Efficiently find all elements of a List<string> that start with another string

1.9k views Asked by At

I have a list of strings. I want to find all of the strings that start or end with another string. At its simplest an example is;

List<string> allWords = new List<string>();

for(int index = 0; index < 1000000; index++)
    allWords.Add(index.ToString());

List<string> result = allWords.FindAll(x => x.StartsWith("10") || x.EndsWith("10"));

This algorithm scans the list from beginning to end. I need to perform this operation very quickly and O(n) is too slow.

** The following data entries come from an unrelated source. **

Estimates, from a fitted model

# ML-estimated room-temperature thermal conductivity [W m⁻¹ K⁻¹]; ML-estimated bulk modulus B [GPa]; ML-estimated volume per atom [Å^3]; ML-estimated formation enthalpy [eV/atom]
Zr0.82Ti0.18CoSb: 11.4, 133, 18.30, -0.76
Co2S3: 7.7, 104, 14.78, -0.53
Mg2Ge0.73Si0.27: 3.90, 54, 21.6, -0.33
triclinic WBr4O [P-1, No. 2]: 1.01, 15.2, 27.3, -0.96
Hf3Ru3Sb4: 3.09, 148, 19.33, -0.62
Ti0.95Zr0.05C0.91: 35.8, 239, 10.80, -0.97
cubic KPrTi2S6 [Pm-3m, No. 221]: 0.76, 51, 22.1, -1.73
ZnAl1.94Fe0.06O4: 10.4, 208, 9.52, -3.03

Neural-network predictions (not first-principles results).

formula	symmetry	system	method	remark	result
Cr	Im-3m	dilute Mg solute	ML-r2SCAN meta-GGA	-	heat of solution with respect to the pure elemental solute 1.29 eV
In$_3$TaTi$_4$	I4/mmm, tetragonal	-	ML-r2SCAN meta-GGA	-	bulk modulus 118 GPa
KLiZnTe2	P3m1	-	ML-r2SCAN meta-GGA	without LO-TO splitting	maximum zone-center phonon frequency (no LO-TO splitting) 337 cm⁻¹
AlN/In$_{0.0625}$Al$_{0.1875}$Ga$_{0.75}$N, pseudomorphic on Al$_{0.5}$Ga$_{0.5}$N(0001)	-	-	ML-HSE06 + SOC	this method failed a lab check	valence band offset (AlN relative to In$_{0.0625}$Al$_{0.1875}$Ga$_{0.75}$N) -0.64 eV
Ac$_4$Ge$_3$	I$\bar{4}$3d, cubic	(100) surface	ML-RPBE	-	E$_{ad}$ of C using RPBE 2.54 eV
a-Mg$_{0.67}$Ba$_{0.33}$O$_x$N$_y$ (N/(N+O) = 0.3)	-	-	ML-r2SCAN with HSE06's shift	a learned potential made the glass; this method failed a lab check	predicted optical band gap (Tauc) 2.59 eV
Cu(100) [Fm$\bar{3}$m]/BP(100) [F$\bar{4}$3m] contact, fit 2	-	-	ML-r2SCAN+rVV10 with HSE06 band edges	this method failed a lab check	electron Schottky barrier 1.26 eV
Zn$_{0.875}$Mg$_{0.125}$Se$_{0.9375}$Te$_{0.0625}$/In$_{0.0625}$Al$_{0.9375}$As$_{0.125}$P$_{0.875}$, pseudomorphic on GaAs(001)	-	-	ML-HSE06 + SOC	this method failed a lab check	conduction band offset (In$_{0.0625}$Al$_{0.9375}$As$_{0.125}$P$_{0.875}$ relative to Zn$_{0.875}$Mg$_{0.125}$Se$_{0.9375}$Te$_{0.0625}$) -0.21 eV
Values estimated by a neural network for materials that may not exist

AlMgB6 (space group Cmce), single B ↔ Al site swap, charge: 0 by ML-r2SCAN -> E_f (close antisite pair) 4.1 eV
Ga2P3 (space group Cmce), single P ↔ Ga site swap, charge: 0 by ML-r2SCAN -> E_f (close antisite pair) 1.6 eV
RbPuO11N3 (space group R-3c), single Rb ↔ Pu site swap, charge: 0 by ML-r2SCAN -> E_f (close antisite pair) 6.2 eV
BaSb2 (space group P2_1/m), single Sb ↔ Ba site swap, charge: 0 by ML-r2SCAN+rVV10 -> E_f (close antisite pair) 2.5 eV
Ta6C4As (space group Cmcm), single As ↔ Ta site swap, charge: 0 by ML-r2SCAN -> E_f (close antisite pair) 5.9 eV
Mg6La2Ge3 (space group P-62m), single Ge ↔ Mg site swap, charge: 0 by ML-r2SCAN -> E_f (close antisite pair) 1.9 eV
AgPd2La (space group P4/mmm), single Ag ↔ Pd site swap, charge: 0 by ML-r2SCAN -> E_f (close antisite pair) 0.2 eV
C8H5BrO3 (space group P2_1/c), single Br ↔ C site swap, charge: 0 by ML-r2SCAN -> E_f (close antisite pair) 3.2 eV
Al2MgSc3 (space group P4/mmm), single Sc ↔ Al site swap, charge: 0 by ML-r2SCAN -> E_f (close antisite pair) 1.5 eV
rock-salt yttrium monoxide, single O ↔ Y site swap, charge: 0 by ML-r2SCAN -> E_f (close antisite pair) 8.1 eV
PbCu2SiS4 (space group P3221), Pb and S on each other's sites, charge: 0 by ML-r2SCAN+rVV10 -> E_f (close antisite pair) 3.8 eV
TaZr3C4 (space group R-3m), single Zr ↔ Ta site swap, charge: 0 by ML-r2SCAN -> E_f (close antisite pair) -0.1 eV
Task: estimate the ML-r2SCAN+U result for Rb2PdBr6 [P-3m1].
Answer: density 4.5 g/cm³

# Machine-learning estimates (not calculations)

hexagonal MgCo3B2 (space group P6_422, no. 181) was studied in ML-r2SCAN, where its K/μ equals 2.1.
orthorhombic Ba3Au (space group Pnma, no. 62) was studied in ML-r2SCAN, where its unscreened intraband plasma energy equals 1.5 eV.
Within ML-r2SCAN+SOC, tetragonal PbSm2ZrO7 (space group P4_122, no. 91) is found to have a conduction-band spin splitting Δc of 0 meV.
Within ML-r2SCAN, Ni2Cu2AuZn2 (space group C2/m) is found to have a reflectance at 550 nm of 60 %.
tetragonal Cu2CrPS4 (space group I-4, no. 82) was studied in ML-r2SCAN shifted to the HSE06 gap, where its photovoltaic efficiency limit of a 0.5 μm film from direct optical transitions equals 25 %.
tetragonal NaGa4P2Se3 (space group P-4m2, no. 115) was studied in ML-r2SCAN+rVV10, where its elastic tensor component C12 equals 26 GPa.
trigonal Ca2In5Bi5Pt5Au3 (space group P3m1, no. 156) was studied in ML-r2SCAN, where its min. plasma freq. equals 2.5 eV.
Within ML-r2SCAN, monoclinic La5Ti4RhAu10 (space group P2_1/c, no. 14) is found to have a plasma frequency along the direction where it is highest of 2.5 eV.
orthorhombic LiGe (space group Pnma, no. 62) was studied in ML-PBEsol, where its E-modulus equals 66 GPa.
orthorhombic EuIr2Co2 (space group Fddd, no. 70) was studied in ML-r2SCAN, where its spin polarization of the current equals 9 %.
Within ML-r2SCAN, triclinic C24H31KN4O16 (space group P-1, no. 2) is found to have a band gap Eg neglecting spin-orbit coupling (r2SCAN) of 2.2 eV.
Within ML-r2SCAN, trigonal Ca4HfZn3Fe2Rh3 (space group P-3m1, no. 164) is found to have an interband contribution to ε2 at 1.5 eV of 22.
Estimates, from a fitted model

For each compound: ML-estimated volume per atom [Å³ per atom]; ML-estimated enthalpy of formation from the elements [eV/atom]
P21/c Rb2Th7Te15, 35, -1.4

Neural-network predictions for materials that may not exist (not simulated directly).

| Compound | Space group | System | Functional | Result |
|---|---|---|---|---|
| C14H15N3 | No. 2 | neutral missing carbon atom, C-rich growth conditions | ML-r2SCAN | unrelaxed E_form 4.68 eV |
| Sr7La4In4Pd2Au6 | No. 139 | - | ML-r2SCAN | second-order elastic constant C11 68 GPa |
| Pa-3 PtAs2(110) on Fm-3m Ba2MgWO6(110) | - | - | ML-r2SCAN+rVV10 | shortest interatomic distance across the interface 1.87 Å |
| Cs2SiAs2S6 | No. 164 | - | ML-r2SCAN | r2SCAN band gap without spin-orbit coupling 1.53 eV |
| P-4m2 InGaP2 (112) [zincblende (110)]/P6_3/mmc BN (0001) stack | - | - | ML-r2SCAN+rVV10 | dipole potential step across the interface 0.24 eV |
| SiSn2P2PtS7 | No. 19 | - | ML-r2SCAN+rVV10 and r2SCAN | polaron-renormalized electron effective mass 1.54 m₀ |
| La2AuO | No. 63 | - | ML-r2SCAN | ρλ 17.3 ×10⁻¹⁶ Ω m² |
| YSrUCl6 | No. 163 | - | ML-r2SCAN+U | in-plane electron effective mass m*_ab 2.77 m₀ |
{"formula": "InCu2Pd", "sg": "Fm-3m", "xc": "ML-DFT-r2SCAN", "reflectance trough wavelength [nm]": 453}
{"formula": "Tm2Si8Se2S17", "sg": "P-1", "xc": "ML-DFT-r2SCAN", "polaron-renormalised hole mass [mₑ]": 3.60}
{"formula": "Ca4S3Se", "sg": "P-43m", "case": "Se self-interstitial (Se(i)), in the growth environment that most promotes this defect", "xc": "ML-r²SCAN+rVV10 with HSE06 band edges", "remark": "further charges may be stable", "charge-state 0 formation energy (EF at the VB maximum) [eV]": 1.13}
{"formula": "SnGe2Si", "sg": "I-42d", "xc": "ML-DFT-r2SCAN", "maximum thickness-shear electromechanical coupling coefficient k² [%]": 0.1}
{"formula": "AlHg2CoS4", "sg": "I-42m", "xc": "ML-DFT-HSE06", "volume [Å^3/atom]": 22.6}
{"formula": "TiZn2SiN4", "sg": "Pmn21", "xc": "ML-DFT-r2SCAN", "absolute infrared intensity of the most intense band [km/mol]": 2215}
{"formula": "PtIrNb6", "sg": "Pm-3", "xc": "ML-DFT-r2SCAN", "magnetic transition temperature from mean-field theory (MFT) [K]": 54}
{"formula": "Na5Nb5WO18", "sg": "P3", "xc": "ML-r²SCANh, of the electrons alone, at long wavelengths", "RI": 2.06}
{"formula": "Ti4TaSc2C2N5", "sg": "Imm2", "xc": "ML-DFT-r2SCAN", "volume [Å^3/atom]": 10.3}
{"formula": "RbNH2WO3", "sg": "Pnma", "xc": "ML-r²SCAN shifted to the HSE06 gap", "real part of the complex refractive index at 589 nm": 1.77}
{"formula": "PtPdRh6", "sg": "R3", "xc": "ML-DFT-r2SCAN", "ε′(633 nm)": -33.3}
{"formula": "AlPrO3", "sg": "R-3c", "xc": "ML-DFT-r2SCAN", "maximum phonon frequency [1/cm]": 779}
{"formula": "PtAl2Ni3", "sg": "P4/mmm", "xc": "ML-DFT-r2SCAN", "volume dependence of the magnetic moment, ∂ln m/∂ln V": 4.11}
{"formula": "YZnAsO", "sg": "P4/nmm", "xc": "ML-DFT-r2SCAN", "largest gap in the phonon spectrum [1/cm]": 49}
{"formula": "PdMnF6", "sg": "R-3", "xc": "ML-r²SCAN+U", "gap to the next-higher conduction band in the same spin channel [eV]": 0.08}
{"formula": "InCsK2Cl6", "sg": "Cm", "xc": "ML-r²SCAN+SOC", "spin-orbit-induced spin splitting in the conduction band [meV]": 0.1}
Surrogate-model predictions for possibly hypothetical materials.

With ML-r²SCAN+rVV10, we obtain for amorphous Ba49Ge24Fe20In7 oxide (remark: a learned potential made the glass) a formation energy relative to the pure elements of -2.52 eV/atom. With ML-r2SCAN, we obtain for the (10-10) surface of ZnCr5Fe3CuRu6 (space group P63mc) a work function φ of 4.43 eV. Calculations on cubic Be4Cu3Pt(411) surface (space group Im-3m, No. 229) with an ML model of the study of adsorption in HSE06+D4 (starting from r²SCAN's structures) yield a HSE06-D4 adsorption energy of OH of -1.61 eV. Calculations on Lu5Si3 on Si(001) with ML-r2SCAN yield a γ_int of 0.93 J m⁻². Calculations on Zn_Sc in monoclinic Sc2Se3 (space group C2/m, No. 12) with ML-HSE06 (remark: further charges may be stable) yield a (0/−) thermodynamic transition level above the valence band edge of 0.02 eV. With ML-r²SCAN+rVV10 with HSE06 band edges, we obtain for Ge on Se's site in Zn2GeP2Se (space group I-4m2) (remark: further charges may be stable) a (+/0) thermodynamic transition level above the valence band edge of 0.14 eV. With ML-r²SCAN+rVV10, we obtain for P63mc InN(0001)A on F-43m TiPtGe(110) (remark: this method failed a lab check) a W_sep of 3.12 J m⁻². With ML-r2SCAN, we obtain for V_N (q = 0) in orthorhombic Hf7Lu4Li6N12 (space group Pbam, No. 55) (in the nitrogen-rich limit) a defect formation enthalpy ΔH_f of 4.39 eV.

# A fitted model's guesses for real and hypothetical materials (not calculations)

- strontium magnesium tungstate (space group C2/m): ML-r²SCAN hole mass 2.22 m_e
- La5CaAg4 (space group P4/mmm): ML-r²SCAN plasma frequency 3.37 eV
Antisite In on the B sublattice in BInSe5Sr2 (space group Cmc2_1) was studied in ML-HSE06 (remark: further charges may be stable), where its (+/0) charge transition level below the CBM equals 1.80 eV.
Within ML-HSE06, O-site F in O15Pd5Sr6 (space group C2) (remark: further charges may be stable) is found to have a (+/0) charge transition level below the CBM of 1.39 eV.
Within ML-HSE06, Fe-site Zr in FeO8RbSi3 (space group P-1) (remark: further charges may be stable) is found to have a (+/0) charge transition level below the CBM of 1.26 eV.
Cd-site In in ordered Hg0.75Cd0.25S (space group Pmn2_1) was studied in ML-r2SCAN+rVV10 with HSE06 band edges (remark: further charges may be stable), where its (+/0) charge transition level below the CBM equals 0.00 eV.
Within ML-r2SCAN with HSE06 band edges, F on O's site in Cd3SiO5 (space group P4/nmm) (remark: further charges may be stable) is found to have a (+/0) charge transition level below the CBM of 0.00 eV.
An O self-interstitial in Ag2W2O7 (silver ditungstate) (space group C2/m) was studied in ML-HSE06 (remark: further charges may be stable), where its (+/0) charge transition level below the CBM equals 2.87 eV.
Within ML-r2SCAN+rVV10 with HSE06 band edges, antisite Te on the Cd sublattice in ordered Mg0.25Cd0.75Te (space group P-43m) (remark: further charges may be stable) is found to have a (+/0) charge transition level below the CBM of 1.41 eV.
The O vacancy in perovskite GaO3Sm was studied in ML-HSE06 (remark: further charges may be stable; 4f levels left out), where its (+/0) charge transition level below the CBM equals 2.02 eV.
Within ML-r2SCAN with HSE06 band edges, Sr-site La in Ga2O6Sr3 (space group I4/mmm) (remark: further charges may be stable) is found to have a (+/0) charge transition level below the CBM of 0.02 eV.
Antisite K on the O sublattice in K2Mo2O7 (potassium dimolybdate) (space group C2/m) was studied in ML-r2SCAN with HSE06 band edges (remark: further charges may be stable), where its (+/0) charge transition level below the CBM equals 1.47 eV.
Within ML-DD-RSH-CAM, antisite Mo on the Zn sublattice in Ca2MoO6Zn (space group P2_1/c) (remark: further charges may be stable) is found to have a (+/0) charge transition level below the CBM of 0.64 eV.
O-site F in o-hafnia (space group Pca2_1) was studied in ML-HSE06 (remark: further charges may be stable), where its (+/0) charge transition level below the CBM equals 0.57 eV.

# Approximate values from a learned model for known or invented materials

According to ML-r2SCAN meta-GGA, triclinic Ti2Nb4Zn3Ni6 [P1, triclinic] has a mean sound velocity vm of 3.17 km s⁻¹.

# Approximate values from a learned model for possibly hypothetical materials

SrSiN2 (P21/c), interstitial N
functional: ML-r2SCAN with HSE06 band edges
remark: further charges may be stable
(0/-) acceptor level above the valence band: 1.70 eV

TiSb3O6(10-11) surface (#148), from the bulk band edges
functional: ML-HSE06
ionization energy: 5.30 eV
crystal & space group & functional & predicted E_gap [eV] \\
\hline
trigonal Hf2NS2 & No. 164 & ML-r2SCAN & 0.00 \\
GdCd2O4 & Pnma & ML-r2SCAN+rVV10 & 0.00 \\
monoclinic BaSr4Pd & No. 12 & ML-r2SCAN & 0.00 \\
cubic MnHf2S4 & No. 227 & ML-r2SCAN & 0.00 \\
monoclinic NaCa14Ru(O2)16 & No. 12 & ML-r2SCAN & 1.02 \\
monoclinic Hf4Bi3SbAu6 & No. 8 & ML-r2SCAN & 0.00 \\
C10H11CoNO8 & P21 & ML-r2SCAN+rVV10 & 1.61 \\
tetragonal K2AcIr4O14 & No. 129 & ML-r2SCAN & 0.00 \\
rhombohedral TlZn3GaO6 & No. 160 & ML-r2SCAN & 0.80 \\
monoclinic Ta5Fe3CoIr15 & No. 12 & ML-revTPSS & 0.00 \\
triclinic InGa17O18(AsO4)6 & No. 1 & ML-r2SCAN & 2.76 \\
rhombohedral TaAl3VNi4Ir3Au3 & No. 160 & ML-r2SCAN & 0.00 \\
monoclinic K16Si8PoSe7S16 & No. 8 & ML-r2SCAN+rVV10 & 2.72 \\
tetragonal Sr2MnIr4Ge3 & No. 115 & ML-r2SCAN & 0.00 \\
tetragonal K2CuF5 & No. 123 & ML-r2SCAN & 1.32 \\
orthorhombic ScCoZn & No. 74 & ML-r2SCAN & 0.00 \\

Formula & Symmetry & Case & Method & Remark & Result \\
\hline
β-Al1.25Ga0.75O3/β-Al1.25In0.5Ga0.25O3 on β-In0.25Ga1.75O3(−201) & - & - & an ML model of a dielectric-dependent hybrid + SOC & this method failed a lab check & valence band step from the second layer to the first layer -0.24 eV \\
amorphous 62.4SiO2·22CaO·9.2Ta2O5·6.4B2O3 & - & - & ML-r2SCAN+rVV10 & a learned potential made the glass & Young's modulus (Y) 63 GPa \\
Al2Te2Se & R-3m & Ni substituting for Al (Ni_Al) & ML-r2SCAN+rVV10 with HSE06 band edges & further charges may be stable & transition level ε(1+/0) measured from the VBM 0.16 eV \\
amorphous Al65N35 at 2.800 g/cm³ & - & - & ML-r2SCAN meta-GGA & a learned potential made the glass & total dielectric constant (electronic + ionic) 12.3 \\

| formula | space group | system | method | remark | result |
|---|---|---|---|---|---|
| In0.25Ga0.75Sb/In0.875Ga0.125As0.75Sb0.25 on GaSb(001) | - | - | ML-HSE06 with spin–orbit coupling | this method failed a lab check | conduction band discontinuity ΔEc (positive if higher in In0.875Ga0.125As0.75Sb0.25) -0.7 eV |
| C3H7N3O4S | P21/c, No. 14 | - | ML-r²SCAN+rVV10 | - | bulk modulus K 20 GPa |
| Mn2GaO4 | P4122 | - | ML-r²SCAN+U | - | hole effective mass mh* 5 m_e |
| RbBa3Ir6O19 | P-3m1 | (01-16) surface | ML-r²SCAN | - | E_surf 0.9 J/m2 |
| MoZnMg2N4 | I-42m, No. 121 | at 300 K | ML-r²SCAN | - | phonon thermal conductivity of the isotopically pure crystal 35 W/(m·K) |
| Re2CrCa2O12 | P-42m, No. 111 | - | ML-r²SCAN | - | enthalpy of formation -2.2 eV/atom |
| Ni4FeGeS2 | R3m, No. 160 | - | ML-r²SCAN | - | enthalpy of formation -0.3 eV/atom |
| Ia-3 Ho2O3(110) on R-3m Y2C(0001) | - | - | ML-r²SCAN+rVV10 | this method failed a lab check | work of separation 1.7 J/m2 |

Sc$_{6}$CN$_{2}$ (space group C2/m) was studied in ML-DFT-HSE06, where its estimated E$_{gap}$ equals 0.00 eV. SnGe$_{4}$Te$_{5}$ (space group R3m) was studied in ML-DFT-HSE06, where its estimated E$_{gap}$ equals 0.57 eV. Within ML-DD-r2SCANH with spin-orbit coupling, Sn$_{3}$Se$_{2}$O (space group Pnma) is found to have an estimated E$_{gap}$ of 1.19 eV. Within ML-DFT-HSE06, BaAl$_{2}$(RuO$_{3}$)$_{2}$(OH)$_{4}$·3H$_{2}$O (space group P-1) is found to have an estimated E$_{gap}$ of 2.42 eV. Within ML-DFT-HSE06, K$_{2}$InH$_{5}$ (space group P4/mmm) is found to have an estimated E$_{gap}$ of 2.30 eV. Within ML-DFT-HSE06, Sr$_{3}$NbFeBiO$_{9}$ (space group I4/mmm) is found to have an estimated E$_{gap}$ of 0.00 eV. Ag14Hg7RuTi6O28 (space group C2) was studied in ML-DFT-HSE06, where its estimated E$_{gap}$ equals 1.39 eV. Within ML-DFT-HSE06, BiCu$_{3}$SnS$_{4}$ (space group Pc) is found to have an estimated E$_{gap}$ of 1.20 eV.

# A fitted model's guesses for materials that may not exist (not calculations)

Q: What does ML-HSE06 give for antisite Si on the As sublattice (Si<sub>As</sub>) in Ba<sub>2</sub>SiSnAs<sub>4</sub> (I-42d) (remark: further charges may be stable)?
A: The E(−1/0) - E<sub>VBM</sub> is 0.48 eV.

Q: What does ML-r2SCAN give for Tl<sub>3</sub>Zn<sub>4</sub>Pd<sub>3</sub>AuF<sub>21</sub> (Cc)?
A: The E<sub>f</sub> is -1.99 eV/atom.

formula; symmetry; system; theory; remark; result
SrHfCuPt6; #191; -; ML-DFT-r2SCAN; -; elastic constant C11 284 GPa
CaBeI4; #62; -; ML-r²SCAN+rVV10; -; largest phonon DOS gap 214 cm-1
SrMg2BiSb; P3m1; at 300 K; ML-r²SCAN+rVV10; -; median group velocity of heat-carrying phonons 1.8 km/s
NaCr2BiO8; #12; -; ML-r²SCAN+U; -; 589 nm birefringence 0.14
Bi4As6Se9S6; R3; -; ML-r²SCAN+rVV10; -; vib. free energy (298 K) -43 meV atom⁻¹
SrCaGe24Au8; #166; -; ML-DFT-r2SCAN; -; reflectivity for light of wavelength 633 nm 51 %
GeHfO3; #148; (0001) slab; ML-r²SCAN+U; -; estimated energy gap at the surface 2.9 eV
trigonal SrMg2N2(0001) covered by trigonal SrMg2As2(0001); -; -; ML-r²SCAN+rVV10; -; interface dipole potential step ΔV 0.6 eV
C12H9At2N3Pt; Cc; -; ML-DFT-r2SCAN; -; r2SCAN-calculated gap in the absence of spin-orbit effects 1.7 eV
CuMo4Ir9Pd5Pt5; Cm; -; ML-DFT-r2SCAN; -; DOS at the Fermi level (SOC included) 0.8 per eV per atom
Y2Mo4O15; #14; Re substitutional on Mo; ML-r²SCAN with HSE06 band edges; further charges may be stable; (0/1+) thermodynamic transition level below the conduction band edge 1.3 eV
Cs2Ba3Co3Br5F12; Cm; -; ML-r²SCAN+U; -; V/N 22 A^3/atom
Na2CaUS4; #10; -; ML-r²SCAN+rVV10; -; saturation magnetization 0.14 T
ErCo4Ge; P6/mmm; -; ML-DFT-r2SCAN; -; elastic constant C11 229 GPa
Ti8RuSi2; #156; -; ML-DFT-r2SCAN; -; ρλ figure of merit along the worst transport axis 38 ×10⁻¹⁶ Ω m²
La8Al2Sn; #71; -; ML-DFT-r2SCAN; -; 400–700 nm absorption cross section per volume of a sphere in water in the small-particle limit 17 μm²/μm³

Estimates, from a fitted model

# ML-estimated static dielectric constant; ML-estimated band gap [eV]; ML-estimated electronic permittivity; ML-estimated Debye temperature θ_D [kelvin]
Pnma Sr2SiS4: 11, 3.85, 4.53, 275
YTaRuO6: 22, 1.04, 5.7, 440
CsP2Br11: 5.8, 2.81, 4.13, 118
La2MgSiO6: 21, 5.69, 4.11, 510
Sr2GdNbO6: 32, 3.98, 4.39, 427
ErTiNbO6: 26, 3.64, 4.88, 481
CaGePbO5: 17, 2.97, 3.94, 368
SrCoSb2O5: 12, 2.44, 4.11, 286
Sr2B10O17: 8, 10.20, 2.91, 887
Ca4ScAl3O10: 12, 6.33, 3.10, 601
I41/a AgDyMoSO8: 11, 3.19, 3.88, 302
BaNaO4P: 10, 7.06, 2.77, 385
Cm Ba4GdBi3O10: 26, 3.09, 4.62, 251
Ba2ZnTeO6: 16, 3.66, 3.90, 382
NaMg0.9Zn0.1PO4: 7.3, 7.34, 2.48, 613
NdSc0.9Al0.1O3: 24, 5.65, 4.38, 523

crystal  symmetry  functional  result
BaLaEr20Sc20V4  C2, #5  ML-r2SCAN  plasma frequency ωp 1.19 eV
Sr6Ti4Ga8Rh15  Fmmm, #69  ML-r2SCAN  plasma frequency ωp 2.42 eV
Ni7Bi4  I-42m, #121  ML-r2SCAN  plasma frequency ωp 2.86 eV
Ti3Ga2Sn  Cmmm, #65  ML-r2SCAN  plasma frequency ωp 4.02 eV
Pu5Cu6Ge4Pd5  Cmcm  ML-r2SCAN  plasma frequency ωp 1.73 eV
ZnRhTeS6  P-31c, #163  ML-r2SCAN  plasma frequency ωp 1.69 eV
V2SeS3  P3m1  ML-r²SCAN+rVV10  plasma frequency ωp 0.45 eV
Ca2YGa8  Immm  ML-r2SCAN  plasma frequency ωp 4.26 eV
Hf2As  Pnma, #62  ML-r2SCAN  plasma frequency ωp 2.96 eV
Sc2Ti2SbAs  I4mm, #107  ML-r2SCAN  plasma frequency ωp 2.45 eV
Pd5AgGe2  Immm, #71  ML-r2SCAN  plasma frequency ωp 4.65 eV
Co2Sb2Ir11Rh3  Pna2_1, #33  ML-r2SCAN  plasma frequency ωp 2.72 eV
CoCuBe  P4/nmm, #129  ML-r2SCAN  plasma frequency ωp 5.80 eV
Hf5Sb  C2/m  ML-r2SCAN  plasma frequency ωp 3.00 eV
FeCu5Au6  Immm, #71  ML-r2SCAN  plasma frequency ωp 5.85 eV
CaNi2Sb2  C2/m  ML-r2SCAN  plasma frequency ωp 4.28 eV
MgRu2Ir3  P4/mmm, #123  ML-r2SCAN  plasma frequency ωp 6.68 eV
UTc2Cu  P4/mmm  ML-r2SCAN  plasma frequency ωp 4.82 eV
HfZrMoAu  P4mm, #99  ML-r2SCAN  unscreened plasma frequency ωp from the r²SCAN functional 4.73 eV
Y2Ir5As2  P4/mmm, #123  ML-r2SCAN  plasma frequency ωp 3.39 eV
La8N5  C2/m, #12  ML-r2SCAN  unscreened plasma frequency ωp from the r²SCAN functional 2.09 eV
Ba6GaSi7Ru4  Immm, #71  ML-r2SCAN  plasma frequency ωp 2.15 eV
Zr4AgAu3  P4mm, #99  ML-r2SCAN  plasma frequency ωp 3.85 eV
Nb2NiSe4S2  Cm  ML-r²SCAN+rVV10  plasma frequency ωp 1.58 eV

Compound  Symmetry  Case  Functional  Remark  Acceptor ionization energy (0/-) [eV]
Al₁₄Sr₁₁O₃₂  C2  N on the O site  ML-r2SCAN with HSE06 band edges  further charges may be stable  2.26
Sr2Zr2PdO8  P-43n  interstitial O  ML-DD-RSH-CAM  further charges may be stable  2.68
CdSbS₂Cl  Pnma  Fe on the Sb site  ML-DD-RSH-CAM  further charges may be stable  0.97
Ga₃Al₉Y₄N₁₆  Cc  N-on-Al antisite defect  ML-r2SCAN with HSE06 band edges  further charges may be stable  2.39
Hf₃Mg₄O₁₀  I4/mmm  vacancy on the Mg sublattice  ML-DFT-HSE06  further charges may be stable  0.72
Bi₂Te₆O₂₁  P-1  Pb on the Bi site  ML-r2SCAN+rVV10 with HSE06 band edges  further charges may be stable  1.20
Rb₄Th₂P₆Se₁₈  P-1  N on the Se site  ML-r2SCAN+rVV10 with HSE06 band edges  further charges may be stable  0.63
Ta₇AcS₁₉  P-6c2  native Ac interstitial  ML-r2SCAN with HSE06 band edges  further charges may be stable  1.60
Ba₂SeS  R-3m  K on the Ba site  ML-r2SCAN+rVV10 with HSE06 band edges  further charges may be stable  0.38
CoTl₂Se₂  Cmc2₁  Sb on the Se site  ML-r2SCAN with HSE06 band edges  further charges may be stable  0.43
silver aluminate  Pna2₁  Mg on the Al site  ML-r2SCAN with HSE06 band edges  further charges may be stable  1.31
ilmenite-type calcium stannate  -  Nb on the Sn site  ML-r2SCAN with HSE06 band edges  further charges may be stable  4.73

What data structures (if any) are available to me to solve this algorithm faster that O(n)?

2

There are 2 answers

0
Thomas Levesque On BEST ANSWER

If you have an unsorted List<string>, there is no way to do it in less than O(n). However, you could use a different data structure. A trie (also called prefix tree) is particularly well suited for your need, as it has a O(m) search complexity (where m is the length of the searched prefix)

I have a C# implementation here : Trie.cs (actually, it's a trie-based dictionary, which associates a value with each key, but for your use-case you can just ignore the value; or if you prefer you can adapt the implementation to your needs).

0
dbc On
  1. To find strings starting with a given substring, sort the list, do a binary search to find the closest match, then scan adjacent strings to find others that also match the beginning. That's log(n)

  2. To find strings ending with a given substring, create a list of reversed strings, and sort that list. Then to find a string that ends in a given pattern, reverse the pattern and look for reversed strings that start with the reversed pattern, as in step 1.